The couple say more research is being conducted on corn by seed producers than any other vegetable. “They keep coming up with better corn every year,” Sid said.
This season, the Stutzmans grew seven varieties of corn including Quickie, an early corn, Ecstase, which is a later variety, and Burgundy Delight, another later variety and favorite of many consumers.
“It’s beautiful because it’s a long ear with a burgundy husk, but the best part is when you get it in your mouth,”‘ said Rainie of Byrgundy Delight.

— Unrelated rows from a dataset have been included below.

# Properties predicted by machine learning for possibly hypothetical materials (not calculations)

At the ML-r2SCAN level, the interface between largely disordered PbW and amorphous HfSiO4 (remark: a learned potential made the glass; this method failed a lab check) shows an effective work function of the metal on the dielectric of 4.2 eV.
At the ML model of a dielectric-dependent hybrid+SOC level, a LaAl0.25In0.75O3/AgNb0.75Sb0.25O3 heterostructure, pseudomorphic on Sr0.5Pb0.5TiO3(001) (remark: this method failed a lab check) shows a band offset CBM(second layer) − CBM(first layer) of -2.6 eV.
At the ML-HSE06 level, the SrZnGe2O6(010) surface [C2/c, no. 15] (from the bulk band edges) shows an IP of 7.9 eV.
At the ML-r²SCAN+rVV10 level, the neutral O vacancy (V_{O}) in C21H16NOP [P-1, no. 2] (O-rich) shows a defect formation enthalpy ΔHf of 3.6 eV.
According to ML-r2SCAN, amorphous Na56Mo44 oxide (remark: a learned potential made the glass) has a total dielectric constant (electronic + ionic) of 9.
At the ML-r2SCAN level, a-SiO2/(Li,Sn)Ox/a-HfO2 (Li:Sn = 75:25 in the interlayer) (remark: a learned potential made the glass; this method failed a lab check; the HfO2 is largely crystalline) shows a ΔVth of -0.71 V.
At the ML-r2SCAN level, Zr4BN [P-4m2, no. 115] shows a bulk modulus of 139 GPa.
At the ML-r²SCAN+rVV10 level, the YMnAlS4(110) surface [Imma, no. 74] shows an IP of 5.3 eV.
At the ML-r2SCAN level, Ba5Ca17W2 [P-3m1, no. 164] shows a Drude plasma frequency of 1.4 eV.
According to ML-r2SCAN, Hf2Ni on an AlN(0001) substrate has an areal energy density of the interface of 1.5 J m-2.
According to ML-r²SCAN+rVV10, Nb5Ta2Te2 [I4/mmm, no. 139] has a bulk modulus of 88 GPa.
At the ML-r2SCAN level, WRuB [Cmcm, no. 63] shows a bulk modulus of 339 GPa.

Values estimated by a neural network for real and hypothetical materials (not simulated directly):

Calculations on BaSrBeAlSi (I4mm) with ML-r²SCAN yield a compression modulus of 37.2 GPa.
With ML-r²SCAN, we obtain for CaMgZr3C2O3 (R3m) a compression modulus of 176 GPa.
Calculations on Pr2Ge2IrRu (Pm) with ML-r²SCAN yield a compression modulus of 103 GPa.
Calculations on Sr2AuGa (P21/m) with ML-r²SCAN yield a compression modulus of 34.9 GPa.
With ML-r²SCAN+rVV10, we obtain for Ca4GeSe5 (R-3m) a compression modulus of 56 GPa.
With ML-r²SCAN, we obtain for Cd2Co3IrS8 (P4332) a compression modulus of 107 GPa.
With ML-r²SCAN, we obtain for GaZnAl (Fddd) a compression modulus of 75 GPa.
Calculations on Cu2BeTiS4 (Pc) with ML-r²SCAN yield a compression modulus of 87 GPa.
With ML-r²SCAN, we obtain for Fe5Te3 (Cmmm) a compression modulus of 35.7 GPa.
Calculations on Sc3SbTe2 (Cmcm) with ML-r²SCAN+rVV10 yield a compression modulus of 69 GPa.
Calculations on Hf8Sc8Cu8Pt7Au (Im-3) with ML-r²SCAN yield a compression modulus of 136 GPa.
Calculations on Pa6Co2ReC6 (C2/m) with ML-r²SCAN yield a compression modulus of 178 GPa.
With ML-r²SCAN+rVV10, we obtain for BaGeF6 (P21/c) a compression modulus of 51.6 GPa.
Calculations on K3Pb5ThF17 (P1) with ML-r²SCAN yield a compression modulus of 44.0 GPa.
Calculations on TiSe2S8 (P-4n2) with ML-r²SCAN yield a compression modulus of 11.4 GPa.
Calculations on NbCo2Si2Ni13Ru (P4mm) with ML-r²SCAN yield a compression modulus of 228 GPa.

She calls it, often requested by name, their flagship corn.
Many people still ask for a variety called “Sugar and Gold” corn, but that variety has been phased out in their business because it produced short ears of corn, Rainie said.

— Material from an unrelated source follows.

Properties predicted by machine learning for materials that may not exist.

Calculations on monoclinic Al₂O₃ (100) covered by cubic C (100) with ML-r2SCAN+rVV10 with HSE06 band edges yield a valence band offset of C with respect to Al₂O₃ of 2.4 eV. With ML-r2SCAN+rVV10 with HSE06 band edges, we obtain for InSe (0001) [P6₃/mmc] covered by tetragonal InGaSb₂ (100) [zincblende (110)], coincidence cell 2 a valence band offset of InGaSb₂ with respect to InSe of 1.2 eV. With ML-r2SCAN+rVV10 with HSE06 band edges, we obtain for hexagonal Si₃N₄ (10-10) covered by half-Heusler YNiSb (110) a valence band offset of YNiSb with respect to Si₃N₄ of 2.2 eV. With ML-r2SCAN+rVV10 with HSE06 band edges, we obtain for cubic Mg₂Sn (110) covered by tetragonal Ga₂AsP (100) [zincblende (110)] a valence band offset of Ga₂AsP with respect to Mg₂Sn of -0.8 eV. Calculations on post-perovskite CaPtO₃ (110) covered by rhombohedral ZnSnO₃ (11-20) with ML-r2SCAN+rVV10 with HSE06 band edges yield a valence band offset of ZnSnO₃ with respect to CaPtO₃ of -1.5 eV. Calculations on orthorhombic ScAlN₂ (010) [wurtzite (10-10)] covered by spinel ZnCr₂O₄ (100) with ML-r2SCAN+rVV10 with HSE06 band edges yield a valence band offset of ZnCr₂O₄ with respect to ScAlN₂ of -0.6 eV. With ML-r2SCAN+rVV10 with HSE06 band edges, we obtain for tetragonal LuPO₄ (110) covered by tetragonal Ba₃SiO₅ (110) a valence band offset of Ba₃SiO₅ with respect to LuPO₄ of 2.2 eV. With ML-r2SCAN+rVV10 with HSE06 band edges, we obtain for tetragonal K₂PdCl₄ (100) covered by cubic Na₂S (111) a valence band offset of Na₂S with respect to K₂PdCl₄ of 1.3 eV. With ML-r2SCAN+rVV10 with HSE06 band edges, we obtain for monoclinic ScTaO₄ (010) covered by monoclinic ScTaO₄ (110) a valence band offset of the film with respect to the substrate of 0.2 eV. Calculations on Fdd2 Ba3P4(010) on R-3 CaMgC2O6(10-14) with ML-r2SCAN+rVV10 with HSE06 band edges yield a valence band offset of Ba₃P₄ with respect to CaMgC₂O₆ of 4.5 eV. Calculations on rhombohedral Al₂O₃ (01-12) covered by hexagonal CaTa₄O₁₁ (10-12) with ML-r2SCAN+rVV10 with HSE06 band edges yield a valence band offset of CaTa₄O₁₁ with respect to Al₂O₃ of 0.5 eV. With ML-r2SCAN+rVV10 with HSE06 band edges, we obtain for orthorhombic K₂S₃ (110) covered by cubic ScN (100) a valence band offset of ScN with respect to K₂S₃ of 0.7 eV.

A mom-and-pop-operation, the Stutzmans plant only what they can handle without much help. “We try to plant most of what we can sell retail,” Sid said.
The couple have been at it for about 25 years and represent the third generation in the Stutzman family to farm in the same location. Their workday begins at 6 a.m. and ends around 7 p.m., when the stand is closed and telephone orders are completed.
It was the late Otto Stutzman who started the little corn stand about 40 years ago. He began as a dairy and potato farmer, but added corn over the years. One year, the elder Stutzman allowed his son, Bob, to pick left-over corn that the family couldn’t use and sell it beside the road to raise money for the Skowhegan Fair. The young boy’s success — wearing a cowboy hat and selling corn from a card table — convinced his father to raise more corn and to covert the garage into a vegetable stand.
It’s that same garage that serves Rainie and Sid’s business today. They live in the family homestead that was built in the 1860s and use the large weathered barn for the winter storage of their vegetables.
Sid likes to tell how the barn was built. His Lithuanian step-grandfather had 10 children and when the barn burned to the ground in 1919 there was little time to completely rebuild it. The patriarch told his youngest son, who was 13 at that time, to shingle the 60-foot by 50-foot barn. He did as he was told and alone shingled the roof on the five-story-high building.
Sid said he is proud of his heritage but both he and his wife are quick to say that they would not encourage anyone contemplating farming as a livelihood. “The weather patterns are definitely changing and it makes it pretty risky to grow corn and other vegetables,” Sid said.
“When you’re sitting in the house and you’ve got just about every penny you own in the ground and you look out and see a rain and hail pounding the plants, that’s when a lot of thoughts cross your mind,” he said.
But for now, the weather is obliging and the Stutzmans are picking as fast as possible to keep up with the demand for their sweet juicy corn.